As individuals, it’s right that we’re discerning about what personal information we choose to share, and with whom.
But as marketers, there’s need for caution too. We need to discern the data that tells us something useful about our customers, and potential customers, from data that is just ‘noise’ and may prove to be a costly and wasteful diversion of time, effort and budget. It’s the old ‘quality vs quantity’ nut that we need to crack.
Increasingly, we’re discovering some really inventive ways of tackling this challenge in the student market. Fun is proving to be an effective nut-cracker.
Students recognise the value of sharing their data with brands they consider relevant and that they’d like to hear from but, even so, the process of gathering data needs to be engaging. Why would you give your email address to an uninteresting person with a clipboard?
Making a game of the process creates an opportunity for engagement, beginning the ‘conversation’ between brand and customer that we are all striving to cultivate – not simply for a single campaign hit, but in pursuit of a lifetime of loyalty.

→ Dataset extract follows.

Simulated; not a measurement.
{"property": "core-level binding energies and their shifts (XPS)", "surface": "bare W(110)", "species": "thiophene (thiophene), after a reaction on the surface. It is split into C4H4 (bonded to the surface's W) and S (bonded to the surface's W). Within the adsorbate 2 S–C bonds opened.", "structure_from": "r²SCAN+rVV10 in our DFT code relaxed it, after a search with a learned potential. That search was for the whole adsorbate and met this product on the way, so other products may lie lower, and the barrier to it wasn't calculated. In that functional it lies at -5.90 eV from the clean slab and the free adsorbate.", "series": ["Core levels of the products of the adsorption of aromatic rings on bare W(110), changing the ring", "Core levels of the products of the adsorption of thiophene on the close-packed faces of bare metals, changing the metal", "Core levels of the products of the adsorption of thiophene on the metals, nitrides and oxides that meet in selective deposition, changing the surface"], "slab": "The slab was cut from the bulk crystal, with 4 atomic layers. The lowest 2 are held at the bulk's places. Here its cell has 64 W, 4 C, S and 4 H in all, on 1.13 nm², which makes 0.88 of the added species per nm².", "definition": "A binding energy is the energy that takes one electron out of that atom's core shell, with the other electrons relaxed and the nuclei held, as in the main line of an X-ray photoelectron spectrum (XPS). It counts from the Fermi level. For a shift from a gas, the clean face's work function is added. A shift is this line less the other, so that a positive one is a higher binding energy. Its initial-state part is the change in the depth of the shell's Kohn–Sham level without a hole, and its final-state part is the rest, which is negative where the hole is better screened. Satellites, multiplets and vibrations are left out.", "method": "Plane-wave PAW DFT in VASP 6.6.1, in r²SCAN, RPBE and PBEsol, all on that one structure, with a cutoff of 450 eV, real-space projectors, Gaussian smearing of 0.15 eV, a Γ-centred 3×3 mesh, and the Coulomb kernel cut off across the vacuum. The PAW files are W_sv_GW, C, S_GW and H. Each energy is the difference of two self-consistent total energies, with and without the hole (ΔSCF). The hole is spherical and has no spin, and the rest of the core is frozen. The runs have no spin. The electron goes to the Fermi level. Our own classical correction, for a charge and its mirror image with the calculated dipole, takes out the repulsion of the hole's periodic images. Charges are Bader's, from critic2, and count the hole's own. They're only a rough guide to a shift, since a hole makes its atom's basin swell, and the border between two atoms of one element moves easily. So a species' gain of Bader electrons overstates what the hole draws from the slab, most of all where its atom is bonded to the surface. A bond here is a distance within about 0.4 Å of the sum of two covalent radii.", "scale": "The calculation gives only differences, so each functional is made to match one measured line of each element, which no shift depends on: S 2p3/2 at 170.2 eV in H2S gas (as given by Jolly, 1980); C 1s at 290.84 eV in CH4 gas (as given by Wang and Chong, 2025); W 4f7/2 at 31.4 eV from the Fermi level in tungsten (as given by the X-Ray Data Booklet).", "known_errors": "Our lab check was on faces of metals, clean and with atoms or small molecules. r²SCAN missed 19 measured shifts of the substrate's own top atoms by 0.07 eV on average, or 20% of their mean size (RPBE by 0.06 eV and PBEsol by 0.06 eV), and by 0.1 at most, and had the right sign in 15 of the 15 of 0.2 eV or more. It missed 34 binding energies by 0.20 eV on average, or 0.05% (RPBE by 0.26 eV and PBEsol by 0.27 eV), and by 0.7 at most. In a change of those from one species or surface to another it missed by 0.29 eV, or 23% of the changes' mean size. That met our own marks. It had no case like this one, with such a species on this sort of substrate, so these values' errors may be larger. In the tests by which we chose the PAW files, r²SCAN's shifts between molecules differed on average from those of all-electron PySCF, whose whole core relaxes, by 0.08 eV for S (1%; 6 molecules; 0.06 eV in the final-state part alone), 0.06 eV for C (1%; 10 molecules; 0.03 eV in the final-state part alone) and 0.07 eV for W (1%; 4 molecules; 0.03 eV in the final-state part alone). In tests on Al, Cu or Ru, a line moved by 0.02 eV on average and 0.07 at most with the holes twice as far apart, at the same coverage (6 holes, in PBEsol); by 0.01 eV on average and 0.02 at most with a finer k-mesh (6 holes, in PBEsol); by 0.04 eV on average and 0.14 at most with a cutoff of 600 eV and exact projectors (6 holes, in r²SCAN). At the top of a tall species the holes' distance moved one by 0.11 eV. No thicker slab of a metal was tested. No shift of a surface species from a free molecule was checked against measurements, and such a one also has the error of the face's vacuum level. The lines are for this coverage, and include the field of the species in the other cells. In three PBEsol tests outside metals, a quarter of the coverage moved a line by 0.14 to 0.37 eV, or 14 to 27% of the species' change to the vacuum level. A line also depends on its structure: bonds 0.02 Å shorter moved one molecule's Hf 4f by 0.22 eV.", "not_calculated": "The lines of 2 further sorts of atom in or beside the species.", "substrate": {"about": "Its own lines are of a hole in a supercell of 64 atoms of the bulk crystal, at the slab's calculated lattice. The scales' crystals have lattices of their own, so even a pure metal's line can differ a little from the one that sets its scale.", "binding_energy_eV": {"W 4f7/2": {"r²SCAN": 31.39, "RPBE": 31.39, "PBEsol": 31.39}}, "clean_face's_work_function_eV": {"r²SCAN": 4.92, "RPBE": 4.68, "PBEsol": 4.92}, "work_function_with_the_species_in_r²SCAN_eV": 4.46}, "lines": [{"line": "S 2p3/2", "atom": "S1", "which_is": "S, bonded to 3 W of the surface", "atoms_like_it_with_itself": 1, "bond_lengths_ang": {"surface W": [2.4, 2.44, 2.47]}, "height_over_the_clean_face's_outermost_heavy_atom_ang": 1.8, "binding_energy_eV": {"r²SCAN": 161.62, "RPBE": 161.71, "PBEsol": 161.79}, "shifts": [{"from": "free thiophene's S bonded to 2 C", "eV": {"r²SCAN": -3.3, "RPBE": -3.39, "PBEsol": -3.18}, "initial-state_part_in_r²SCAN_eV": 0.18, "final-state_part_in_r²SCAN_eV": -3.48}], "in_r²SCAN": {"bader_charge_without_and_with_the_hole_e": [-0.85, -0.65], "species'_gain_of_bader_electrons_with_the_hole": 0.83, "correction_for_the_hole's_images_already_included_eV": 0.0}}, {"line": "C 1s", "atom": "C2", "which_is": "C in C4H4, bonded to H and C, and to 3 W of the surface", "atoms_like_it_with_itself": 1, "bond_lengths_ang": {"H": [1.14], "C": [1.44], "surface W": [2.15, 2.21, 2.41]}, "height_over_the_clean_face's_outermost_heavy_atom_ang": 1.6, "binding_energy_eV": {"r²SCAN": 283.73, "RPBE": 283.79, "PBEsol": 283.93}, "shifts": [{"from": "free thiophene's C bonded to H, C and S", "eV": {"r²SCAN": -2.08, "RPBE": -2.16, "PBEsol": -1.97}, "initial-state_part_in_r²SCAN_eV": 1.02, "final-state_part_in_r²SCAN_eV": -3.1}], "in_r²SCAN": {"bader_charge_without_and_with_the_hole_e": [-0.62, -1.32], "species'_gain_of_bader_electrons_with_the_hole": 0.89, "correction_for_the_hole's_images_already_included_eV": 0.0}}, {"line": "C 1s", "atom": "C3", "which_is": "C in C4H4, bonded to H and C, and to 2 W of the surface", "atoms_like_it_with_itself": 1, "bond_lengths_ang": {"H": [1.09], "C": [1.44], "surface W": [2.12, 2.27]}, "height_over_the_clean_face's_outermost_heavy_atom_ang": 1.8, "binding_energy_eV": {"r²SCAN": 282.84, "RPBE": 282.93, "PBEsol": 283.07}, "shifts": [{"from": "free thiophene's C bonded to H, C and S", "eV": {"r²SCAN": -2.96, "RPBE": -3.03, "PBEsol": -2.84}, "initial-state_part_in_r²SCAN_eV": 0.12, "final-state_part_in_r²SCAN_eV": -3.08}], "in_r²SCAN": {"bader_charge_without_and_with_the_hole_e": [-0.48, -1.3], "species'_gain_of_bader_electrons_with_the_hole": 0.9, "correction_for_the_hole's_images_already_included_eV": 0.0}}, {"line": "C 1s", "atom": "C4", "which_is": "C in C4H4, bonded to H and 2 C, and to W of the surface", "atoms_like_it_with_itself": 1, "bond_lengths_ang": {"H": [1.09], "C": [1.44, 1.44], "surface W": [2.27]}, "height_over_the_clean_face's_outermost_heavy_atom_ang": 2.3, "binding_energy_eV": {"r²SCAN": 284.06, "RPBE": 284.06, "PBEsol": 284.16}, "shifts": [{"from": "free thiophene's C bonded to H and 2 C", "eV": {"r²SCAN": -1.47, "RPBE": -1.61, "PBEsol": -1.44}, "initial-state_part_in_r²SCAN_eV": 1.63, "final-state_part_in_r²SCAN_eV": -3.1}], "in_r²SCAN": {"bader_charge_without_and_with_the_hole_e": [-0.21, -1.27], "species'_gain_of_bader_electrons_with_the_hole": 0.85, "correction_for_the_hole's_images_already_included_eV": 0.0}}, {"line": "C 1s", "atom": "C5", "which_is": "C in C4H4, bonded to H and 2 C, and to 2 W of the surface", "atoms_like_it_with_itself": 1, "bond_lengths_ang": {"H": [1.09], "C": [1.44, 1.44], "surface W": [2.63, 2.65]}, "height_over_the_clean_face's_outermost_heavy_atom_ang": 2.3, "binding_energy_eV": {"r²SCAN": 284.37, "RPBE": 284.35, "PBEsol": 284.45}, "shifts": [{"from": "free thiophene's C bonded to H and 2 C", "eV": {"r²SCAN": -1.16, "RPBE": -1.32, "PBEsol": -1.15}, "initial-state_part_in_r²SCAN_eV": 1.85, "final-state_part_in_r²SCAN_eV": -3.01}], "in_r²SCAN": {"bader_charge_without_and_with_the_hole_e": [-0.22, -1.2], "species'_gain_of_bader_electrons_with_the_hole": 0.83, "correction_for_the_hole's_images_already_included_eV": 0.0}}, {"line": "W 4f7/2", "atom": "W6", "which_is": "surface W bonded to 10 W, and to 3 C of the species", "atoms_like_it_with_itself": 1, "bond_lengths_ang": {"W": "2.68 to 3.25", "species C": [2.21, 2.27, 2.63]}, "height_over_the_clean_face's_outermost_heavy_atom_ang": 0.0, "binding_energy_eV": {"r²SCAN": 31.19, "RPBE": 31.21, "PBEsol": 31.21}, "shifts": [{"from": "the substrate's own line", "eV": {"r²SCAN": -0.2, "RPBE": -0.19, "PBEsol": -0.18}, "initial-state_part_in_r²SCAN_eV": -0.12, "final-state_part_in_r²SCAN_eV": -0.08}], "in_r²SCAN": {"bader_charge_without_and_with_the_hole_e": [0.34, -0.25], "correction_for_the_hole's_images_already_included_eV": 0.0}}, {"line": "W 4f7/2", "atom": "W7", "which_is": "surface W bonded to 10 W, and to C and S of the species", "atoms_like_it_with_itself": 1, "bond_lengths_ang": {"W": "2.74 to 3.27", "species C": [2.15], "species S": [2.44]}, "height_over_the_clean_face's_outermost_heavy_atom_ang": 0.1, "binding_energy_eV": {"r²SCAN": 31.33, "RPBE": 31.31, "PBEsol": 31.31}, "shifts": [{"from": "the substrate's own line", "eV": {"r²SCAN": -0.06, "RPBE": -0.08, "PBEsol": -0.08}, "initial-state_part_in_r²SCAN_eV": 0.05, "final-state_part_in_r²SCAN_eV": -0.11}], "in_r²SCAN": {"bader_charge_without_and_with_the_hole_e": [0.52, -0.07], "correction_for_the_hole's_images_already_included_eV": 0.0}}, {"line": "W 4f7/2", "atom": "W8", "which_is": "surface W bonded to H and 10 W, and to C of the species", "atoms_like_it_with_itself": 1, "bond_lengths_ang": {"H": [2.15], "W": "2.68 to 3.16", "species C": [2.41]}, "height_over_the_clean_face's_outermost_heavy_atom_ang": 0.0, "binding_energy_eV": {"r²SCAN": 31.26, "RPBE": 31.26, "PBEsol": 31.27}, "shifts": [{"from": "the substrate's own line", "eV": {"r²SCAN": -0.13, "RPBE": -0.13, "PBEsol": -0.12}, "initial-state_part_in_r²SCAN_eV": 0.01, "final-state_part_in_r²SCAN_eV": -0.14}], "in_r²SCAN": {"bader_charge_without_and_with_the_hole_e": [0.14, -0.44], "correction_for_the_hole's_images_already_included_eV": 0.0}}, {"line": "W 4f7/2", "atom": "W9", "which_is": "surface W bonded to 10 W, and to 2 C of the species", "atoms_like_it_with_itself": 1, "bond_lengths_ang": {"W": "2.72 to 3.19", "species C": [2.27, 2.65]}, "height_over_the_clean_face's_outermost_heavy_atom_ang": 0.1, "binding_energy_eV": {"r²SCAN": 31.26, "RPBE": 31.26, "PBEsol": 31.27}, "shifts": [{"from": "the substrate's own line", "eV": {"r²SCAN": -0.13, "RPBE": -0.13, "PBEsol": -0.12}, "initial-state_part_in_r²SCAN_eV": 0.01, "final-state_part_in_r²SCAN_eV": -0.14}], "in_r²SCAN": {"bader_charge_without_and_with_the_hole_e": [0.25, -0.33], "correction_for_the_hole's_images_already_included_eV": 0.0}}], "agreement_of_the_functionals": {"shifts_whose_sign_they_agree_on": 8, "shifts_whose_sign_they_disagree_on": 0, "other_shifts_within_0.1_eV_of_zero_in_one_or_more": 1, "their_mean_span": "0.11 eV, or 9% of the shifts' mean size"}, "clean_face's_top_atoms'_binding_energies_in_r²SCAN_eV": ["W bonded to 10 W, 0.0 Å deep: 31.16", "W bonded to 14 W, 2.2 Å deep: 31.40"], "structure": {"about": "In Å, with z along the outward normal. The atoms with lines are numbered, and the rest of the species and the slab's nearest atoms follow.", "cell_ang": [[10.951, 0.0, 0.0], [-3.65, 10.325, 0.0], [0.0, 0.0, 20.0]], "atoms": ["S1 0.00 0.00 0.00", "C2 0.83 3.22 -0.21", "C3 -2.49 2.81 0.04", "C4 -0.17 3.98 0.48", "C5 -1.60 3.84 0.50", "W6 -0.33 4.28 -1.76", "W7 0.61 1.67 -1.68", "W8 2.41 4.18 -1.77", "W9 -3.05 4.18 -1.69", "H -2.04 4.59 1.17", "H 0.19 4.81 1.09", "H 1.85 3.51 0.20", "H -3.34 2.68 0.71", "W -2.16 1.60 -1.66", "W -1.27 -1.01 -1.76", "W 1.51 -0.97 -1.71", "W 0.59 5.50 -3.97", "W 1.49 2.92 -3.96", "W 3.33 5.47 -3.95", "W 2.38 -3.50 -1.80", "W 2.42 -7.44 -3.92", "W -2.17 -6.16 -1.79", "W -0.30 -7.45 -3.93", "W -0.33 -3.57 -1.80", "W -3.94 -8.75 -1.80", "W 1.49 -4.84 -3.95", "W 1.49 6.79 -1.81", "W -0.34 0.30 -3.94", "W -3.06 -7.42 -3.95", "W -1.26 -8.74 -1.81", "W 4.23 6.76 -1.80", "W -4.91 -10.00 -3.93", "W -1.23 -4.86 -3.94"]}, "run_times": ["the ground state of a slab in VASP, in PBEsol and then RPBE and then r²SCAN (73 atoms): 7,714 s on 16 vCPUs (AMD EPYC).", "a core hole of a slab in VASP, in PBEsol and then RPBE and then r²SCAN, 9 runs (73 atoms): 2,614 to 11,258 s each on 16 vCPUs (AMD EPYC, Intel Xeon)."]}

This technique is perfectly suited to live events, and many of our clients – including Greggs, Doddle and The Student Housing Company – have used it effectively at Freshers’ Fairs and shopping events, hosting games on stand that create dwell time and plenty of conversation, as well as sign-ups.
Two of the major shopping centres that we worked with last year offer a vivid comparison. Special shopping events were held in each venue, attracting fantastic numbers of students to enjoy a ‘student-only’ experience full of fun and great deals.
Each venue was seeking student sign-ups from those attending, to receive information about future events and discounts from their retailers. Shopping Centre A used a simple form and some sweets. Shopping Centre B embraced our ‘Spin to Win’ app. The result? A 200% uplift from Shopping Centre B compared to A.
Typically, games allow the student to experience an instant ‘win’, rewarding them for their time and creating a value exchange, rather than a sense that this is all about a one-way process for business gain. Gamifying the data collection process leaves a lasting impression on a student, has the potential to be talked about and shared with friends, and delivers a greater emotional connection between the brand and consumer.
Ah, but students will do anything for a prize, we hear you say, what about the ‘quality’ of this data? Our clients tell us they are seeing a great response in subsequent marketing campaigns from those students that have engaged with them on stand and chosen to share their data.
That’s important, because we’d rather sign up 500 students who are genuinely connected to your service, than 5,000 who have signed up on a whim and are either not interested in your service, or worse still, have no recollection about even signing up.
As with any aspect of the marketing repertoire, quality ‘inputs’ generate quality ‘outputs’. We must apply the same care, attention, creativity and brand relevance to our data collection techniques, as our advertising campaigns or social media engagement strategies.
Gamifying the process is fun, but it’s not frivolous.